That was on 1 September. Seven months later, the trio has landed accounts including Havana Club rum (in ten countries), the tequila brand Olmeca, the S'Miles customer loyalty card, the Bordeaux winemakers' collective and a new Paris museum, the Musee des Arts Premieres, due to open in June.

"We are well ahead of our objectives," Masson says. It's all pretty impressive in a market with a sclerotic economy.

Perhaps a smaller structure suits them better. Fohr admits: "Working at a big agency is interesting from a creative point of view, but you aren't in control of the agency's destiny. You could be told to fire a whole bunch of people in France just because the network has lost a big account in Sweden."
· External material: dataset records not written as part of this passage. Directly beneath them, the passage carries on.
Surrogate-model predictions

With estimated HSE06, we obtain for the O_Hf-Na_i complex in monoclinic HfO2 a binding energy (positive if they attract) (O_Hf(+2) + Na_i(+1) → O_Hf–Na_i(+3)) of 0.6 eV.
With ML-HSE06, we obtain for substitutional O on the N sublattice next to Ta at an Al site in 2H-AlN a stabilization energy of the pair in O_N(-1) + Ta_Al(0) → O_N–Ta_Al(-1) of 1.78 eV.
Calculations on interstitial H next to interstitial Na in silicon with ML-predicted HSE06 yield a binding energy evaluated at the conduction band's bottom of 1 eV.
Calculations on Ti on the Si sublattice directly beside Cu on the C sublattice in 4H-SiC with ML-predicted HSE06 yield an association energy for Cu_C(+2) + Ti_Si(0) → Cu_C–Ti_Si(+2) of 0.86 eV.
With ML-HSE06, we obtain for substitutional Cl on the O site directly beside Ag at a site normally held by In in bixbyite In2O3 (Ia-3) a charge-neutral pair binding energy of 2.48 eV.
With ML-HSE06, we obtain for a nearest-neighbor pair of a Na atom at an interstitial site and a Cu atom at an interstitial site in ZB GaAs a binding energy with the Fermi level at the conduction band's bottom of 0.6 eV.
Calculations on a Sn atom occupying a Ga site paired with a K atom at an interstitial site in β-Ga2O3 (C2/m) with estimated HSE06 yield a binding energy (Fermi level at the host's own trapped hole's level) of -0.38 eV.
Calculations on the nearest-neighbour configuration of P at a site normally held by Al and substitutional Ti on the Al site in α-Al2O3 with ML-predicted HSE06 yield a binding energy of the complex formed via P_Al(+2) + Ti_Al(0) → P_Al–Ti_Al(+2) of 0.21 eV.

Rough figures, taken from calculations and perturbed at random

Task: estimate the approximate HSE06 result for a complex of one C atom in place of a host O atom and Al at a site normally held by Ga at nearest-neighbour separation in monoclinic Ga2O3.
Answer: binding energy (positive if they attract) (Al_Ga(0) + C_O(0) → Al_Ga–C_O(0)) -0.25 eV

Q: What does approximate HSE06 give for Cl on S's site next to a vacancy of S in molybdenite (MoS2) (P63/mmc)?
A: The 0/-1 thermodynamic level (from VBM) is 1.04 eV.

Task: estimate the approximate HSE06 result for interstitial H next to interstitial H in monoclinic HfO2 (P21/c).
Answer: equilibrium binding energy at the conduction band's bottom -0.05 eV

Q: What does approximate HSE06 give for Al on the Si sublattice in the first coordination shell of Al occupying one Si site in quartz (SiO2) (P3221)?
A: The (+1/0) level measured from the valence band maximum is -0.35 eV.

Task: estimate the approximate HSE06 result for a complex of Ga at a Sn site and Zn on the Sn site in rutile SnO2 (P42/mnm) (remark: the host may rearrange around Ga_Sn–Zn_Sn(-1)).
Answer: transition level for -1/-2 relative to the VBM 1.53 eV

Task: estimate the approximate HSE06 result for a nearest-neighbor pair of tin substituting for gallium and an As_Ga substitution in ZB GaAs.
Answer: binding energy (positive if they attract) (As_Ga(0) + Sn_Ga(+1) + e⁻ → As_Ga–Sn_Ga(0)) 0.19 eV

Task: estimate the approximate HSE06 result for the Cl_O-Ta_Zr complex in monoclinic ZrO2 (P21/c).
Answer: +1/0 charge-state transition energy above the VBM 4.53 eV

Task: estimate the approximate HSE06 result for a complex of a Ge vacancy and a H_i interstitial in alpha-Ge.
Answer: pair binding energy (v_Ge(-2) + H_i(+1) → v_Ge–H_i(-1)) 2.42 eV

Task: estimate the approximate HSE06 result for O in place of one N atom next to Ti replacing an Al atom in wurtzite AlN.
Answer: thermodynamic +2/+1 level above the valence band 2.63 eV

Q: What does approximate HSE06 give for strontium replacing a hafnium atom next to strontium on the hafnium site in HfZrO4 (Pc) (an ordered alloy) (remark: Sr_Hf–Sr_Hf(-4) can rearrange into a lower defect)?
A: The ε(-2/-4) measured down from the conduction band edge is 3.68 eV.

Task: estimate the approximate HSE06 result for As on N's site next to O on N's site in alpha-GaN.
Answer: binding energy (attraction positive) for As_N(+1) + O_N(+1) → As_N–O_N(+2) -0.24 eV

Q: What does approximate HSE06 give for one Si atom in place of a host La atom next to Si substituting for La in hexagonal La2O3 (P-3m1)?
A: The binding energy evaluated at mid-gap is 0.14 eV.

Task: estimate the approximate HSE06 result for B on the Si sublattice and B substituting for Si on neighbouring sites in hafnon (HfSiO4) (remark: the host may rearrange around B_Si–B_Si(+1); a lower state of B_Si–B_Si(+1) may be missing).
Answer: binding energy of the complex formed via B_Si(0) + B_Si(+1) → B_Si–B_Si(+1) 1.82 eV

Task: estimate the approximate HSE06 result for Si on Ga's site next to a vacancy of In in crystalline InGaZnO4, with Ga and Zn ordered in rows (remark: Si_Ga–v_In can rearrange into a lower defect).
Answer: fixed-charge binding energy (q = -2) 0.98 eV

Q: What does approximate HSE06 give for a nearest-neighbor pair of an extra, interstitial hydrogen atom and an Ag_Si substitution in diamond cubic Si (Fd-3m)?
A: The ε(0/-1) − E_V is 1.08 eV.

Task: estimate the approximate HSE06 result for a Ge_Y substitution in cubic Y2O3 (Ia-3) (remark: some electrons of Ge_Y(-2) may be the host's own; some electrons of Ge_Y(-3) may be the host's own).
Answer: -2/-3 thermodynamic level (from VBM) 5.47 eV

Task: estimate the approximate HSE06 result for the nearest-neighbour pair of the Sc monovacancy and the Si-on-Sc substitution in bixbyite Sc2O3.
Answer: binding energy (positive if they attract) (Si_Sc(+1) + v_Sc(-3) → Si_Sc–v_Sc(-2)) 0.93 eV

Q: What does approximate r2SCAN give for diffusing Pd interstitials carrying total charge 0 in YF3 (orthorhombic)?
A: The migration barrier (along [0 1 0]) is 0.17 eV.

Q: What does approximate HSE06 give for Y_Ga with a neighbouring V_Ga in charge state -3 in GaSb (F-43m) (zinc-blende) (remark: The lowest form's or the saddle's largest moves, in the smaller cell and then in HSE06, add up to over 0.8 Å, so HSE06's value is less sure)?
A: The migration barrier (in all three dimensions) is 2.2 eV.

Q: What does approximate r2SCAN give for the B interstitial, q = +3 in LiTaO3 (R3c) (rhombohedral)?
A: The migration barrier (along [1 2 -1]) is 0.94 eV.

Q: What does approximate HSE06 give for a complex of C in place of one B atom and Si in place of one B atom in c-BN?
A: The binding energy (positive if they attract) (C_B(+1) + Si_B(+1) → C_B–Si_B(+2)) is -0.6 eV.

Task: estimate the approximate HSE06 result for the first-neighbour pair formed by Sn occupying one C site and Sn substituting for C in diamond (remark: Sn_C–Sn_C(-2) may not be converged).
Answer: reaction energy gain for Sn_C(0) + Sn_C(0) + 2 e⁻ → Sn_C–Sn_C(-2) -2.84 eV

Q: What does approximate HSE06 give for Ge substituting for Si paired with Mg substituting for Si in beta-Si3N4 (P63/m) (remark: Ge_Si–Mg_Si(-2) is lower with its parts further apart)?
A: The thermodynamic -1/-2 level above the valence band is 1.57 eV.

Q: What does approximate HSE06 give for one Y atom in place of a host Zr atom with Al on the Si sublattice as its nearest neighbour in zircon-type ZrSiO4?
A: The E(-1/-2) − E_VBM is 1.17 eV.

Estimates for ideal, clean interfaces

| crystal | theory | remark | work of separation W_sep [J/m2] |
|---|---|---|---|
| Pnma Ni3B(001) on Pm-3m YbIn(100) | ML-predicted r2SCAN+rVV10 | - | 3.19 |
| F-43m ScPtSb(110) on I-42d AgInTe2(110) | ML-predicted r2SCAN+rVV10 | - | 1.46 |
| tetragonal Ta2B(101)/hexagonal NiAs(10-11) interface | ML-predicted r2SCAN+rVV10 | - | 4.15 |
| Pd(001) coating on Li3PO4(110) | ML-predicted r2SCAN+rVV10 | this method failed a lab check: a work of adhesion's change between two substrates | 0.63 |
| Y(0001) coating on PbWO4(101) | ML-predicted r2SCAN+rVV10 | this method failed a lab check: a work of adhesion's change between two substrates | 2.09 |
| tetragonal TaO2(100)/cubic CdS(111)B interface | ML-predicted r2SCAN+rVV10 | this method failed a lab check: work of separation | 0.42 |
| orthorhombic Ir2Si(010)/orthorhombic Pd3S(001) interface | ML-predicted r2SCAN+rVV10 | - | 3.11 |
| hexagonal FeSn(10-10)/tetragonal V5Si3(110) interface | ML-predicted r2SCAN+rVV10 | - | 3.05 |
| Cmcm TaB(010) on Pbam Ca2SnO4(010) | ML-predicted r2SCAN+rVV10 | this method failed a lab check: work of separation | 3.71 |
| Fm-3m Ir(110) on Pm-3m ZrIr3(111) | ML-predicted r2SCAN+rVV10 | - | 5.03 |
| cubic LaSb(100)/cubic LaSn3(100) interface | ML-predicted r2SCAN+rVV10 | - | 1.42 |
| B2 TbMg(100)/hexagonal Ru7B3(0001) interface | ML-predicted r2SCAN+rVV10 | - | 4.36 |
| hexagonal TiSe(10-10)/cubic Mg2Ge(110) interface | ML-predicted r2SCAN+rVV10 | this method failed a lab check: work of separation | 0.8 |
| orthorhombic BaPd(010)/tetragonal CoPt(101) interface | ML-predicted r2SCAN+rVV10 | - | 1.96 |
| L12 NbIr3(111)/L12 HfIr3(100) interface | ML-predicted r2SCAN+rVV10 | - | 5.56 |
| tetragonal Ta3B2(100)/c-BN(110) interface | ML-predicted r2SCAN+rVV10 | this method failed a lab check: work of separation | 2.16 |
| Ni(001) coating on NbC(001) | ML-predicted r2SCAN+rVV10 | this method has passed no lab check, and failed one on pairs that react | 3.39 |
| tetragonal YSi2(001)/orthorhombic SrRuO3(010) interface | ML-predicted r2SCAN+rVV10 | - | 3.05 |
| Ca(111) coating on CaF2(110) | ML-predicted r2SCAN+rVV10 | this method failed a lab check: a work of adhesion's change between two substrates | 0.63 |
| rutile RuO2(100)/tetragonal Hf2Si(001) interface | ML-predicted r2SCAN+rVV10 | - | 5.46 |
| Im-3m Li(100) on Pbam Y4C5(100) | ML-predicted r2SCAN+rVV10 | - | 1.57 |
| Sn(100) coating on Ti-terminated TiB2(0001) | ML-predicted r2SCAN+rVV10 | this method has passed no lab check, and failed one on pairs that react | 3.61 |
| R3m NiS(02-21) on Imma Ca3GeO(121) | ML-predicted r2SCAN+rVV10 | this method failed a lab check: work of separation | 1.78 |
| CoAl(110) coating on CoSi(001) | ML-predicted r2SCAN+rVV10 | this method has passed no lab check, and failed one on pairs that react | 3.6 |
| hexagonal Co(0001)/cubic BAs(111)A interface | ML-predicted r2SCAN+rVV10 | this method failed a lab check: work of separation | 3.13 |
| P4/mmm CoPt(001) on Pm-3m SrMnO3(111) | ML-predicted r2SCAN+rVV10 | this method failed a lab check: work of separation | 2.62 |
| trigonal Ta2C(0001)/hcp Os(0001) interface | ML-predicted r2SCAN+rVV10 | - | 6.34 |
| cubic RbCl(100)/orthorhombic LiC(011) interface | ML-predicted r2SCAN+rVV10 | - | 0.31 |
| cubic Cs2PtCl6(111)/hexagonal MnTe(0001) interface | ML-predicted r2SCAN+rVV10 | - | 0.18 |
| hexagonal Hf3Al3C5(0001)/orthorhombic Y4C5(010) interface | ML-predicted r2SCAN+rVV10 | - | 2.71 |
| cubic HfRu(111)/orthorhombic Cu3Sn(100) interface | ML-predicted r2SCAN+rVV10 | - | 3.54 |
| fcc Rh(111)/monoclinic Ta2O5(100) interface | ML-predicted r2SCAN+rVV10 | this method failed a lab check: work of separation | 1.56 |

Hence the self-sufficient structure of M&C Saatchi.GAD. Fohr adds: "We're completely free of middle management. When a client calls us, they get us."

One of the agency's propositions is a brainstorming session called the Pentothal Meeting, named after the truth serum sodium pentothal. "It involves sitting with the client and telling them exactly what we think of their brand, even if some of it is negative. We want to be totally honest with our clients, because we do not see ourselves as suppliers but creative partners," Fohr says.

This partnership embraces every aspect of the brand. M&C Saatchi. GAD has a design lab busily producing everything from Havana Club swizzle sticks to toys based on the animated characters it has created for the S'Miles loyalty card.

It is the integrated branding approach offered by large agencies, on a smaller scale. When you hear them talking about such innovations, it sounds as if they have discovered a new toy.

Hurrell agrees: "The chemistry between them is natural and persuasive. When they pitch, you see three friends who want to share their new-found enthusiasm."

They also have a self-deprecating sense of humour. In their slide presentation, their agency's British heritage is represented by the Health Education Council's "pregnant man" ad. France is symbolised, naturally, by a frog.